I am very big on looking at a recipe and calculating how many dishes I’m going to have to wash if I make it. I’d say that that consideration is right up there with how the meal will taste! I fear this post makes me sound really lazy and…yeah? But as I say, I also cook most of my own meals (or Mark does) and like them well enough, which is something many people say they are striving for, so I thought I’d offer the humble suggestion: try just being really lazy! Cook yourself the easiest possible thing! See if you like it.

I’m going to go have lunch now, which will be: carrot sticks, hummus, an apple, yoghurt. All foods I like, almost zero effort.

I feel like laziness is a totally under-considered option. You really don’t always have to go the extra mile.

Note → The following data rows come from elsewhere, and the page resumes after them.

Computed values

formula; symmetry; case; method; remark; result
intermetallic TaPd2; No. 63; ε_biax = -0.8% in the (001) plane; PBEsol+DMFT; -; "largest screened d-shell local moment in the paramagnetic phase 0.000 μB; largest unscreened (instantaneous) d-shell local moment 0.816 μB; quasiparticle mass enhancement 1.011"
zinc-blende BeS; F-43m; -1% uniaxial strain along [001]; GGA-PBEsol; -; "energy relative to the unstrained structure 0.588 meV/atom; stress along the uniaxial loading direction (positive for tension) -1.201 GPa"
Ca2Zn2OSe2F2; I4/mmm; -; HSE06+BSE; -; "exciton binding energy (lowest direct state) 0.539 eV; n(589 nm) with excitonic effects 2.419"
lanthanum gold cadmium germanide LaAuCdGe2; No. 119; -; GGA-PBEsol; without LO-TO splitting; highest phonon wavenumber at q = 0 (without LO–TO splitting) 240 cm^-1
intermetallic LaPtCu2; No. 160; -; r2SCAN meta-GGA; -; "density 9.832 g/cc; average nearest-neighbor distance ⟨dNN⟩ 2.620 Å; unit-cell edge length a 4.266 Å; unit-cell parameter c 14.82 Å; average nearest-neighbor distance at the 10-coordinate Pt site 2.805 Å"
δ-AuSn; No. 194; uniaxial strain ε = +1% along [0001]; GAM; without LO-TO splitting; highest phonon wavenumber at q = 0 (without LO–TO splitting) 116 cm^-1
HfMo5; P4/mmm; -; r2SCAN meta-GGA; -; "density 11.10 g/cc; average nearest-neighbor distance ⟨dNN⟩ 2.743 Å; unit-cell edge length a 3.181 Å; unit-cell parameter c 9.733 Å; average nearest-neighbor distance at the 14-coordinate Hf site 3.013 Å"
intermetallic Sc2Mn3Ir; No. 166; -; GGA-PBEsol; -; mean atomic volume 14 Å3/atom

DFT results

| Formula | Symmetry | Case | Functional | Remark | Result |
|---|---|---|---|---|---|
| Ir3ZnGa2 | P4/mmm | Mg substituting for Zn, 1 in 4 | HSE | - | DOS within ~0.4 eV of E_F 0.156 states/eV per atom |
| tetragonal MnNbO₄ (manganese niobium oxide) | I4̄m2, tetragonal | (100)-oriented surface, 5.8 Å film | GGA-PBEsol | - | vacuum work function 5.80 eV |
| triclinic Cd₇HgS₄Se₄ | P1, triclinic | neutral Cd vacancy (VCd) (site 2 of 7), 32-atom cell, from the pure elements | r2SCAN+rVV10 | doubtful: it includes the strain energy of another functional's geometry | formation energy E_f 4.21 eV |
| tetragonal NaAuC₂ (sodium gold carbide) | P4/mmm, tetragonal | (110)-oriented surface, 7.9 Å film | r2SCAN+D3(BJ) | - | ionization potential (IP) 5.52 eV |
| rhombohedral CsInBr₃ (cesium indium bromide) | R3̄, rhombohedral | (101̄0)-oriented surface, 7.0 Å film | HSE | - | ionization potential (IP) 5.35 eV |
| vacancy-ordered double perovskite rubidium hexabromostannate | - | - | r²SCAN | - | atomic volume 34.6 Å³/atom |
| tetragonal NaPrO₂ (sodium praseodymium oxide) | I4₁/amd, tetragonal | (001)-oriented surface, 5.4 Å film | TASK | - | electron affinity χ 0.92 eV |
| Na4OI2 | I4/mmm | (100) surface, 11.6 Å film | optB86b-vdW | - | electron affinity χ 2.57 eV |
| Mg-La-Pd compound Mg₃La₂Pd₂ | - | thin (100)-oriented layer, about 14 Å thick (on the ordered crystal's own axes) | r²SCAN | - | DOS within ~0.2 eV of E_F 0.676 states/eV per atom |
| HfZrAg2 | P4mm | (110) surface, 4.8 Å film | WC | - | DOS within ~0.2 eV of E_F 1.134 states/eV per atom |
| orthorhombic In₂AlSb₃ (indium aluminum antimonide) | Pmmn, orthorhombic | - | GGA-PBEsol | - | atomic volume 25.7 Å³/atom |
| Nb4SiC2P | P-6m2 | - | GGA-PBEsol | - | DOS within ~0.4 eV of E_F 0.358 states/eV per atom |
| triclinic Sc₄Nb₆Ge₅As | P1, triclinic | middle pair | r²SCAN | - | DOS within ~0.4 eV of E_F 0.500 states/eV per atom; defect–defect interaction energy (negative if attractive) -0.023 eV |
| rhombohedral cesium strontium bromide (CsSrBr₃) | R3c, rhombohedral | (112̄0)-oriented surface, 8.4 Å film | HSEsol | - | theoretical direct gap E_g,dir 5.347 eV |
| CsAuZnSe2 | C2/m | neutral Cs vacancy, 30-atom cell | LMBJ | doubtful | total spin magnetic moment of the cell 0.333 μ_B; maximum local spin moment 0.040 μ_B |
| benitoite-type BaSi₄O₉ | - | Si-site Nb (NbSi) (6-fold site), 1 in 8 | GGA-PBEsol | - | total spin magnetic moment of the cell 1 μ_B; maximum local spin moment 0.546 μ_B |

First-principles data

formula & space group & system & method & theoretical bandgap energy [eV] \\
\hline
Pt6GaGe & I-42m & -0.8% biaxial strain in the (001) plane & r2SCAN+SOC & 0.0 \\
Rb$_{5}$RhTeO$_{2}$ & P4/mmm & - & DFT (PBEsol) & 0.9 \\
DFT results

Q: What does PET-OMat-S (machine-learned potential) give for Ag1 Se8 W6 in R-3 (remark: without LO-TO splitting)?
A: The highest-frequency Γ mode without LO–TO splitting is 280 1/cm.

Task: estimate the SevenNet-l3i5+D3(BJ) (machine-learned potential) result for Ga2 Ge1 O6 Zn1 in R3 (remark: without LO-TO splitting).
Answer: highest-frequency Γ mode without LO–TO splitting 663 1/cm

Task: estimate the PET-OMat-S (machine-learned potential) result for Co1 Ga2 Ti1 in Cmcm (remark: without LO-TO splitting).
Answer: highest-frequency Γ mode without LO–TO splitting 279 1/cm

Q: What does AM05 give for B1 Br1 O3 Sr2 in P321 (remark: without LO-TO splitting)?
A: The highest-frequency Γ mode without LO–TO splitting is 1247 1/cm.

Task: estimate the SevenNet-0 (machine-learned potential) result for Al4 Cu1 Pt2 in R-3m (remark: without LO-TO splitting).
Answer: highest-frequency Γ mode without LO–TO splitting 277 1/cm

Task: estimate the GGA-PBEsol result for Ni4 Ti1 in R-3m (remark: without LO-TO splitting).
Answer: highest-frequency Γ mode without LO–TO splitting 298 1/cm

Q: What does SevenNet-l3i5 (machine-learned potential) give for Bi1 F1 Nb1 O7 Ta1 in Amm2 (remark: without LO-TO splitting)?
A: The highest-frequency Γ mode without LO–TO splitting is 816 1/cm.

Q: What does PET-OMat-S (machine-learned potential) give for Au1 Pd4 Y1 in F-43m (remark: without LO-TO splitting)?
A: The highest-frequency Γ mode without LO–TO splitting is 289 1/cm.

Task: estimate the PET-OMat-S (machine-learned potential) result for LiAg2TlSe2 in P-3m1 (remark: without LO-TO splitting).
Answer: highest-frequency Γ mode without LO–TO splitting 206 1/cm

Task: estimate the PET-MAD-S 1.6 (machine-learned potential) result for Al5 As3 B3 P5 in R3m (remark: without LO-TO splitting).
Answer: highest-frequency Γ mode without LO–TO splitting 702 1/cm

Q: What does GGA-PBEsol give for Co2 Cu1 Zr2 in C2/c (remark: without LO-TO splitting)?
A: The highest-frequency Γ mode without LO–TO splitting is 283 1/cm.

Q: What does PET-OMat-S (machine-learned potential) give for Al1 Mg1 Y2 in P4/mmm (remark: without LO-TO splitting)?
A: The highest-frequency Γ mode without LO–TO splitting is 231 1/cm.

Task: estimate the Stillinger-Weber (force field) result for ordered ZnSe0.2Te0.8 in I-4m2 (remark: without LO-TO splitting).
Answer: highest-frequency Γ mode without LO–TO splitting 304 1/cm

Task: estimate the MACE-MPA-0 (machine-learned potential) result for C1 Ge3 Pb2 in P3m1 (remark: without LO-TO splitting).
Answer: highest-frequency Γ mode without LO–TO splitting 451 1/cm

Task: estimate the r2SCAN+D3(BJ) result for C4H12AgN2O6 in C2/c (remark: without LO-TO splitting).
Answer: highest-frequency Γ mode without LO–TO splitting 3487 1/cm

Q: What does MACE-MPA-0 (machine-learned potential) give for TaCu6Al5 in Cmmm (remark: without LO-TO splitting)?
A: The highest-frequency Γ mode without LO–TO splitting is 368 1/cm.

Simulation summary

According to B3LYP-D4/C-PCM, the transition state in the aqueous cleavage of the Si-H bond of Si-H at a corner of a ten-atom cage cut from silicon and capped with H, as on a (111) face (a cluster model of silicon) by HF (3 further explicit waters, etchant at 1 mol/L, direct path with no adduct; at this point: Si-F forms, Si-H breaks and 3 H transfers) has a Si–H distance to the leaving group of 1.773 Å, an absolute value of the imaginary frequency of 1060 cm⁻¹, a bond-forming Si–F distance of 1.704 Å and a forming bond–leaving group bond angle of 81 deg.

Computed values

| Compound | Case | Functional | Remark | Gibbs energy of reaction at 25 °C [kJ/mol] |
|---|---|---|---|---|
| H$_{2}$O$_{2}$ + SiH$_{2}$(OH)(SiH$_{3}$) reaction yielding H$_{2}$O + SiH$_{2}$(OH)(OSiH$_{3}$) in water | solutes in molecular (undissociated) form, 1 M in pure water, implicit solvation only | ωB97M-V/C-PCM//B3LYP-D4 | checked against only a few measurements | -539.2 |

DFT results

With GGA-PBEsol, we obtain for trigonal PdCuSnSb (#156) a B0 of 106 GPa.
Calculations on trigonal MgBe2N2 (#164) (-0.5% uniaxial deformation along [0001]) with GW (G0W0 from PBE) yield a computed lowest direct band-gap energy E_dir of 6.830 eV.
Calculations on wurtzite ZnS (#186) ((11-20) biaxial strain, ε = -2%) with GGA-PBEsol yield a ν_VRH of 0.331, a longitudinal wave velocity of the polycrystalline aggregate of 5.513 km/s, a transverse wave speed cT in a polycrystalline solid of 2.771 km/s and a ΘD (elastic) of 348.1 K. Experimentally, unstrained ZnS (F-43m) has a transverse speed of sound of 2.776 km/s (295 K, Voigt-Reuss-Hill average of measured elastic constants). Experimentally, unstrained ZnS (P63mc) has a Poisson's ratio of 0.31 (single crystal). Experimentally, unstrained ZnS (sphalerite, F-43m) has a Debye temperature of 310 K. Experimentally, unstrained ZnS (β, F-43m) has a longitudinal speed of sound of 5.51 km/s.
Calculations on Zr2TiC3 (P-3m1) with vdW-DF2 yield a formation energy of -0.96 eV per atom.
Calculations on trigonal CdHgSSe (#156) with WC yield a formation energy of -0.43 eV per atom.
Calculations on zinc-blende ZnSe (#216) (under 1 GPa pressure) with PET-MAD-S 1.6 (machine-learned potential) yield a volume of 22.4 Å³/atom. When ZnSe (F-43m) at ambient pressure is measured, the volume is 22.55 Å³/atom (diffraction).
With GGA-PBEsol, we obtain for hexagonal BP (#194) a volume of 10.1 Å³/atom. In experiments on BP (F-43m), the volume is 11.68 Å³/atom (diffraction).
Calculations on rhombohedral NaTiSe2 (#166) with GGA-PBEsol yield a theoretical density of 4.686 g/cc, an average nearest-neighbor distance of 2.670 Å, an a-axis length of 3.648 Å, a unit-cell parameter c of 21.11 Å and a mean Se-site bond distance (CN = 3) of 2.588 Å. Experimentally, it has a = 3.695 Å.
Calculations on rock-salt HfC (#225) with r²SCAN yield a formation energy of -1.14 eV per atom. Experiment gives it a formation enthalpy of -230.1 kJ/mol (298 K).
Calculations on trigonal HfTi2C3 (#164) with r²SCAN yield a single-crystal elastic constant C33 of 495.5 GPa, a single-crystal elastic constant C44 of 190.2 GPa, a Drude plasma energy ħω_p averaged over directions of 3.780 eV, an intraband plasma frequency ωp (E ∥ ab) of 3.747 eV, a ħω_p,c of 3.846 eV and a direction-averaged resistivity scaling figure of merit (ρ0λ) of 24.40 10⁻¹⁶ Ω m².
With GGA-PBEsol, we obtain for HT-LiCoO2 ((10-10) biaxial strain, ε = -2%) a volume of 7.7 Å³/atom. Measurements on unstrained LiCoO2 (R-3m) find a volume of 8.06 Å³/atom (diffraction).
With PBE+rVV10L, we obtain for tetragonal Ca3BN3 (#123) ((001) biaxial strain, ε∥ = -3.6%, ε⊥ = 0) a strain energy of 27.89 meV/atom and an average in-plane normal stress (+ tensile, − compressive) of -9.203 GPa.
With GGA-PBEsol, we obtain for tetragonal Pb2MoWO8 (#82) a B0 of 75 GPa.
With GGA-PBEsol, we obtain for cubic Na4ClF3 (#221) a theoretical density of 2.463 g/cc, an average nearest-neighbor distance of 2.495 Å, an a-axis length of 4.991 Å, an average distance between Cl and its 6 nearest neighbours of 2.495 Å and an average distance between F and its 6 nearest neighbours of 2.495 Å.
Calculations on rock-salt CaS (Fm-3m) (-0.8% biaxial strain in the (111) plane) with GGA-PBEsol yield a lowest q = 0 optical phonon frequency ν_opt (minus sign if imaginary) of 235.9 cm^-1, an average κL at room temperature of 29.91 W m⁻¹ K⁻¹, a κph(300 K) perpendicular to the c axis of 29.88 W m⁻¹ K⁻¹, a c-axis phonon thermal conductivity κph at room temperature of 29.98 W m⁻¹ K⁻¹ and an average lattice thermal conductivity of the isotopically pure crystal at room temperature of 32.17 W m⁻¹ K⁻¹.
With GGA-PBEsol, we obtain for hexagonal LaZn5 (#191) a density of states N(E) averaged over approximately EF ± 0.2 eV of 0.404 states/eV per atom.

Simulation summary

r²SCAN predicts that the (001) surface plane of La16ReO16Se3S8 [Cm] (remark: may be polar) has a surface energy of 0.7 J/m2.
an optimally tuned hybrid (PBE-based) predicts that TeS4O14 [P2_1/c] has a tuned share of exact exchange at short range of 36.8 % and a spread of the Wannier function that it's tuned on of 1.13 Å².
r2SCAN+rVV10 predicts that Cu2HgSiS4 [Pmn2_1] has a mean surface energy of the equilibrium shape of 0.492 J/m² and a formation energy of a 5 nm particle of -0.421 eV per atom.
HSE gives MgCd2O3 [Cmc2_1] an energy of formation of -1.6 eV/atom.
r2SCAN+rVV10 predicts that Cu2ZnSiTeSe3 [Cm] has a volume of 22 Å³/atom.
r2SCAN+rVV10 predicts that the (113) surface plane of La2HgSb4 [P-4m2] has a work function of 4.2 eV.
a search for hops corrected in HSE06 (with a learned potential, which alone relaxed some or all structures) gives thortveitite-type Cd2As2O7 (remark: here with no correction for the supercell's size) a migration barrier for interstitial Cu along the easiest path, by HSE06 of 0.444 eV.
r2SCAN+rVV10, with faces that a learned potential relaxed and DFT didn't gives Zn3In2Se6 [Cm] a formation energy of a 5 nm particle, from slabs that a learned potential relaxed and DFT didn't of -0.620 eV per atom.
r2SCAN+rVV10 predicts that Dy2AsSe [Pmmn] has a density of 8.37 g/cm³, an energy above competing phases of -4 meV/atom and a states at Fermi level of 0.26 per eV per atom.
r2SCAN+U gives Cs7Fe4F15 [P2_1/c] a net moment of 0.0 μB/atom.
r²SCAN gives a neutral V_N center in Hf4ON [P2_1/c] (N-rich) a defect formation energy of 3.7 eV.
r²SCAN gives the (210) surface plane of ThB12 [Fm-3m] a surface energy of 2.9 J/m2.
r²SCAN predicts that the (112) surface of NbZn2Al [P4/mmm] has a work function of 4.3 eV.
r2SCAN+rVV10 gives Bi4TeS5 [Cm] an energy of formation of -0.4 eV/atom.
r2SCAN+rVV10 gives AgPF6 [Fm-3m] a density of 3.18 g/cm³, an energy above competing phases of 60 meV/atom and a cohesive energy of 3.90 eV/atom.
r2SCAN, against HSE06's band edges predicts that a Sb_Sn center in La3SnO6 [R-3] has a defect's donor level, below the conduction-band bottom of 1.90 eV, a defect's acceptor level, above the valence-band top of 1.41 eV and a defect's deepest level, from the nearer band edge of 1.41 eV.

We ran r2SCAN meta-GGA on InVO4 in P-1 and found that its enthalpy of formation is -2.23 eV per atom. When FeTe2 in Pa-3 is calculated with r2SCAN meta-GGA, the enthalpy of formation is -0.04 eV per atom. When FeTe2 (ε, Pnnm) is measured, the formation enthalpy is -0.25 eV/atom (298 K). We ran r2SCAN meta-GGA on Cu2SnTe3 in Imm2 and found that its enthalpy of formation is -0.17 eV per atom. In experiments on Cu2SnTe3 (phase not stated), the formation enthalpy is -118.7 kJ/mol (298 K, EMF). We ran r2SCAN0 on β-Sr2SiO4 in P2_1/c and found that its enthalpy of formation is -3.33 eV per atom. When Sr2SiO4 (P21/c) is measured, the formation enthalpy is -2329 kJ/mol, or -3.448 eV/atom (monoclinic). When MgMnGe in P4/nmm is calculated with r2SCAN meta-GGA, the enthalpy of formation is -0.31 eV per atom. We ran r2SCAN meta-GGA on Mg16Cr7AsN24 in Pm and found that its enthalpy of formation is -0.83 eV per atom. We ran r2SCAN meta-GGA on Hf2GeSb3 in P-4m2 and found that its enthalpy of formation is -0.49 eV per atom. When SrPb3S4 in Pm-3m is calculated with r2SCAN+rVV10, the enthalpy of formation is -1.13 eV per atom. When Cu16Mg7CrSn8Te32 in I222 is calculated with r2SCAN+rVV10, the enthalpy of formation is -0.33 eV per atom. When Cu16Cd7PdO32 in I-4 is calculated with r2SCAN+U, the enthalpy of formation is -0.79 eV per atom. We ran r2SCAN meta-GGA on Hf3Al in P63/mmc and found that its enthalpy of formation is -0.24 eV per atom. We ran r2SCAN+rVV10 on K6HgSe4 in P63mc and found that its enthalpy of formation is -1.19 eV per atom. When InAlSb2 in P-4m2 is calculated with HSE06+D3, the enthalpy of formation is -0.14 eV per atom. We ran HSE06 hybrid DFT on SnO2 in Pbcn and found that its enthalpy of formation is -1.67 eV per atom. When SnO2 (tetragonal, P42/mnm) is measured, the formation enthalpy is -580.7 kJ/mol (298 K). We ran r2SCAN meta-GGA on CuIn in Pnma and found that its enthalpy of formation is 0.01 eV per atom. We ran B3LYP on La7YAg8O16 in R-3m and found that its enthalpy of formation is -2.48 eV per atom. When YIrGa3 in Pnma is calculated with r2SCAN meta-GGA, the enthalpy of formation is -0.72 eV per atom. When Sr8Bi5Cl in I-4 is calculated with r2SCAN+rVV10, the enthalpy of formation is -1.32 eV per atom. When Sr2RhO4 in I4_1/acd is calculated with r2SCAN meta-GGA, the enthalpy of formation is -2.22 eV per atom. When Mg3ZnTe4 in Pmm2 is calculated with r2SCAN+rVV10, the enthalpy of formation is -0.89 eV per atom. We ran r2SCAN+rVV10 on weberite-type Na2Te2O7 and found that its enthalpy of formation is -1.44 eV per atom. We ran r2SCAN meta-GGA on DyFe2Al in P-3m1 and found that its enthalpy of formation is -0.19 eV per atom. When Hf2N2S in P-3m1 is calculated with r2SCAN meta-GGA, the enthalpy of formation is -1.98 eV per atom. When InB3O6 in C2 is calculated with HSE06 hybrid DFT, the enthalpy of formation is -2.29 eV per atom.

- LaIn<sub>6</sub> (space group #125), -1.5% uniaxial strain along [100]: DFT (PBEsol) V/N 26.2 Å³ per atom
- PtNi<sub>3</sub>AuZn<sub>3</sub> (space group #115), +1.6% biaxial strain in the (100) plane: PET-OMat-S (machine-learned potential) V/N 13.5 Å³ per atom
- InAl4Sb5 (space group R3m), at 2 GPa: DFT (PBEsol) V/N 29.3 Å³ per atom
- ZnSnN2 (space group P-6m2), +1% uniaxial strain along [1-100]: DFT (PBEsol) V/N 12.8 Å³ per atom
- Na<sub>5</sub>InGe<sub>2</sub> (space group #11), +1.6% uniaxial strain along [100]: DFT (PBEsol) V/N 27.8 Å³ per atom
- Sr<sub>3</sub>ZrTi<sub>2</sub>O<sub>9</sub> (space group #123), +3% biaxial strain in the (001) plane: rigid-ion Morse (force field) V/N 13.5 Å³ per atom
- CdZnO2 (space group P3m1), +0.75% biaxial strain in the (0001) plane: revPBE V/N 15.1 Å³ per atom
- MoAg (space group P4/mmm), +1.2% biaxial strain in the (001) plane: DFT (PBEsol) V/N 15.9 Å³ per atom
- PdPtNi<sub>2</sub>O<sub>4</sub> (space group #12), +1.2% biaxial strain in the (100) plane: MACE-MPA-0 (machine-learned potential) V/N 11.5 Å³ per atom
- AuCuSn (space group I4/mmm): PET-MAD-S 1.6 (machine-learned potential) V/N 18.2 Å³ per atom
- Ca2N (space group R-3m): DFT-LDA V/N 22.3 Å³ per atom [experimental value: volume = 24.02 Å³/atom (298 K, diffraction)]
- ZrVTa<sub>2</sub>Ti<sub>2</sub>C<sub>6</sub> (space group #156), -1% biaxial strain in the (0001) plane: DFT (PBEsol) V/N 10.4 Å³ per atom
- Ga<sub>2</sub>PSb (space group #115): r2SCAN meta-GGA V/N 24.4 Å³ per atom
- MgInAlO4 (space group Imma), -1.5% biaxial strain in the (001) plane: DFT (PBEsol) V/N 11.0 Å³ per atom
- In<sub>6</sub>Sb<sub>5</sub>N (space group #157): MACE-MPA-0 (machine-learned potential) V/N 31.4 Å³ per atom
- Ni2SiAs (space group Pmn21): MACE-MPA-0 (machine-learned potential) V/N 13.2 Å³ per atom
- SrFeCO2 (space group P4/mmm), no spin: DFT (PBE) V/N 11.6 Å³ per atom
- TaZr<sub>2</sub>MoB<sub>8</sub> (space group #47): DFT (PBEsol) V/N 9.4 Å³ per atom
- K<sub>2</sub>PbCuBr<sub>6</sub> (space group #225): SevenNet-0 (machine-learned potential) V/N 34.2 Å³ per atom
- TiSi<sub>2</sub>O<sub>6</sub> (space group #5), -1% biaxial strain in the (001) plane: DFT (PBE) V/N 15.0 Å³ per atom
- BiSbSTe2 (space group R3m), +1% biaxial strain in the (0001) plane: PET-MAD-S 1.6+D3(BJ) (machine-learned potential) V/N 30.8 Å³ per atom
- SrTiNi<sub>2</sub>P<sub>2</sub> (space group #160): PET-OMat-S (machine-learned potential) V/N 17.4 Å³ per atom
- CaBe<sub>2</sub>Sb<sub>2</sub> (space group #164): DFT (PBEsol) V/N 21.6 Å³ per atom
- CaZrPd<sub>4</sub>Bi<sub>2</sub> (space group #166): DFT (PBEsol) V/N 19.7 Å³ per atom
- beta-GaS (space group P63/mmc), -1% biaxial strain in the (0001) plane: PBE+D3(BJ) V/N 21.4 Å³ per atom [experimental value: unstrained GaS (P63/mmc): volume = 21.57 Å³/atom (diffraction)]
- Nb<sub>3</sub>Te<sub>4</sub> (space group #176): vdW-DF V/N 28.0 Å³ per atom [experimental value: volume = 25.69 Å³/atom (diffraction)]
- TaSi<sub>4</sub>C<sub>3</sub>Ge<sub>2</sub> (space group #160): GFN1-xTB (tight binding) V/N 14.5 Å³ per atom
- tripotassium bismuthide (space group #225), at 2 GPa: PET-OMat-S (machine-learned potential) V/N 36.5 Å³ per atom [experimental value: K3Bi (P63/mmc) at ambient pressure: volume = 45.17 Å³/atom (diffraction)]
- Pb<sub>3</sub>HfZr<sub>2</sub>S<sub>9</sub> (space group #65): PET-MAD-S 1.6 (machine-learned potential) V/N 25.2 Å³ per atom
- NiO2 (space group Fd-3m): MACE-MPA-0 (machine-learned potential) V/N 10.4 Å³ per atom
- Ca<sub>2</sub>TiCrO<sub>6</sub> (space group #123), at 12 GPa: DFT (PBE) V/N 10.6 Å³ per atom
- HfMoN2 (space group P-3m1), -1% biaxial strain in the (10-10) plane: DFT (PBE) V/N 10.9 Å³ per atom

Simulation summary

C6H8FNTe2 [P41]; r²SCAN+D3(BJ); calculated minimum direct band gap: 1.826 eV
CaSnS3 [Cmcm]; HSE12+SOC; calculated electronic band gap: 1.73 eV [expt.: CaSnS3 (orthorhombic, Pnma): band gap 1.72 eV (film)]
rock-salt ScP [Fm-3m]; DFT-LDA; calculated electronic band gap: 0.00 eV [expt.: band gap 1.1 eV]
LuAuSi [P-6m2], +2.25% axial strain along [0001] at fixed cross-section; vdW-DF-cx; calculated electronic band gap: 0.00 eV
LaFeSi [P4/nmm]; DFT (PBEsol); atomic volume: 19.2 Å^3/atom
W2TiSiC4 [P3m1]; SCAN; ΔE_f: 0.20 eV atom⁻¹
Ca2VO4 [I-42d], spins alternating (001) planes; r2SCAN meta-GGA; maximum site-projected spin moment: 0.894 μ_B; optical transition energy (median): 7.710 eV; energy relative to the solution obtained from ferromagnetic initial spins: -5.33 meV per V atom
ordered In0.75Ga0.25P0.25As0.75 [R3m], P = 4 GPa; r2SCAN meta-GGA; cell parameter a: 4.122 Å; unit-cell parameter c: 40.70 Å; mass per unit volume: 5.574 g/cc; avg. NN distance r_NN: 2.506 Å; ⟨d_NN⟩ (P site, 4-fold coordination): 2.479 Å
Hg2SnS2Te [I4/mmm], P = 3 GPa; HSE06 hybrid DFT; electronic DOS in a window of about ±0.2 eV centered on the Fermi energy: 0.210 states/eV per atom
Sr2Mn3Bi2O2 [I4/mmm], spins ferromagnetic; DFT (PBEsol); atomic volume: 18.5 Å^3/atom
YInTeSe [R3m]; mTASK; m_e*: 0.70 mₑ
V3N [P6322]; DFT (PBEsol); atomic volume: 11.2 Å^3/atom
Mn2FeCoNi2 [P3m1], [11-20], [1-100] shear strain component = +1.5%; SevenNet-l3i5 (machine-learned potential); total energy per atom referenced to zero strain: 0.846 meV atom⁻¹; shearing stress: 1.560 GPa
Hg3WN4 [I-42m]; r2SCAN meta-GGA; cell parameter a: 5.093 Å; unit-cell parameter c: 9.980 Å; mass per unit volume: 10.80 g/cc; avg. NN distance r_NN: 2.043 Å; shortest N–neighbor distance in the first coordination shell: 1.881 Å
Cd2Ga2Sn3 [P-1]; HSE06 hybrid DFT; atomic volume: 24.6 Å^3/atom
SnS2, 2D sheet, biaxial strain ε_∥ = -1.2%; DFT (PBEsol); calculated electronic band gap: 1.49 eV
La2SbS [Imma]; DFT (PBEsol); atomic volume: 29.1 Å^3/atom
Al6Se5S [P3m1], -3% isotropic strain within the (0001) plane; rev-vdW-DF2; m_e*: 0.48 mₑ
Pt2NiAgCo8 [P2/m], +2% uniaxial strain along [010], other dimensions held; HSE06 hybrid DFT; electronic DOS in a window of about ±0.4 eV centered on the Fermi energy: 0.272 states/eV per atom; spin polarization near the Fermi level: -38.03 %; maximum site-projected spin moment: 2.304 μ_B
C10H14O4Pt [P-1], (001) plane strained biaxially by -2.4%, remaining dimensions unchanged; DD-RSH-CAM; calculated electronic band gap: 5.44 eV
Sr2ZrPtO6 [I4/m]; HSE06 hybrid DFT; mass per unit volume: 7.122 g/cc; avg. NN distance r_NN: 2.128 Å; cell parameter a: 5.664 Å; unit-cell parameter c: 8.105 Å; ⟨d_NN⟩ (Zr site, 6-fold coordination): 2.061 Å
Li2CdSiTe4 [P1]; SevenNet-0 (machine-learned potential); B_0: 14 GPa
η-AuSn4 [Ccce], [010], [001] shear strain component = +3%; r2SCAN meta-GGA; electronic DOS in a window of about ±0.2 eV centered on the Fermi energy: 0.409 states/eV per atom; shearing stress: 0.302 GPa
La2PtGa10 [I4/mmm]; DFT (PBEsol); atomic volume: 19.1 Å^3/atom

| Compound | Space group | Functional | Remark | Energy difference ΔE with respect to the fluorite structure [meV atom⁻¹] |
|---|---|---|---|---|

3 Responses to “Eat the ingredients”

  • Julia Zarankin says:

    I laughed out loud at “unlike stupid regular tofu, which is too much work” because….that’s kind of how I feel about tofu. I’m starting to equate tofu with that strange ferret phase that dudes went through in the mid 90s, when they wore those beasts draped over their shoulders and I, who was clearly not in her right mind, found that spectacle attractive for reasons I can no longer fathom; these are things that now just feel somehow wrong. (I’m not necessarily a tofu HATER, just kind of wonder WHY?)


  • Wren says:

    This was a timely reminder for me. I made deep-fried battered cauliflower with a complicated orange juice-based sauce for dinner last and even as I was doing it I knew I was a fool. It was good, but just barely worth the trouble of making it and not quite worth the mess. Tonight is sheet pan sausage and veggies night, which is far more sensible.


  • admin says:

    Julia, ferrets bite but smoked tofu is extremely acceptable (maybe the best it gets with tofu) and all you can just eat it straight out of the package.

    Wren, sheet pan meals are the bomb–hope you guys enjoyed!!